U.S. Retail Sales Slow Sharply In April as Pre-Tariff Spending Reverses
- By The Financial District
- 13 hours ago
- 1 min read
Retail sales slowed in April as President Trump’s tariffs weighed on U.S. consumers, who appeared to have pulled forward some key purchases into March in anticipation of the levies.

A 2.5% drop in sales at sporting goods and hobby stores led the monthly declines.
Headline retail sales rose just 0.1% last month—slightly better than economists’ expectations for no growth, but sharply lower than the 1.7% jump recorded in March, according to Census Bureau data, Josh Schafer reported for Yahoo Finance.

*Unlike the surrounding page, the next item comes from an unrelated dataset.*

Simulation summary

At the DFT (PBE) level, Ga4N3P [P3m1] shows a volume per atom of 13.8 Å^3/atom.

According to r²SCAN+rVV10, an ultrathin sheet of germanium selenide has an ionization potential of 4.65 eV.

Computed values

Within PBE, TaWS3Se (P3m1) (remark: doubtful) is found to have a DOS near EF (about ±0.4 eV) of 0.338 states/eV per atom. A two-dimensional (2D) nanosheet of arsenic selenide (P2₁/c) (2 layers) was studied in PBE+D3(BJ), where its reciprocal of the direction-averaged inverse hole effective mass equals 0.358 m_0. O_N in MoHfN₂ (P6̄m2) (1 in 18) was studied in WC (remark: doubtful: it includes the strain energy of another functional's geometry), where its substitution energy E_sub equals -0.70 eV. Within PBE, the fcc nickel (001) surface (15.8 Å film) is found to have a Fermi-level density of states of 1.748 states/eV per atom, a spin polarization P close to the Fermi level of -81.31 % and a highest spin magnetic moment among all atomic sites of 0.771 μB.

The control group in the report—which excludes volatile categories and factors into quarterly GDP—fell 0.2%, missing expectations for a 0.3% increase. In March, control group sales had risen 0.5%.
April sales excluding autos and gas climbed 0.2%, short of the 0.3% estimate and down from the 1.1% gain the prior month. A 2.5% drop in sales at sporting goods and hobby stores led the monthly declines.
Department store sales fell 1.4%, and specialty retailers saw a 2.1% drop. April’s weakness followed a surge in March, when consumers accelerated spending ahead of the implementation of key tariffs in Trump’s latest trade actions.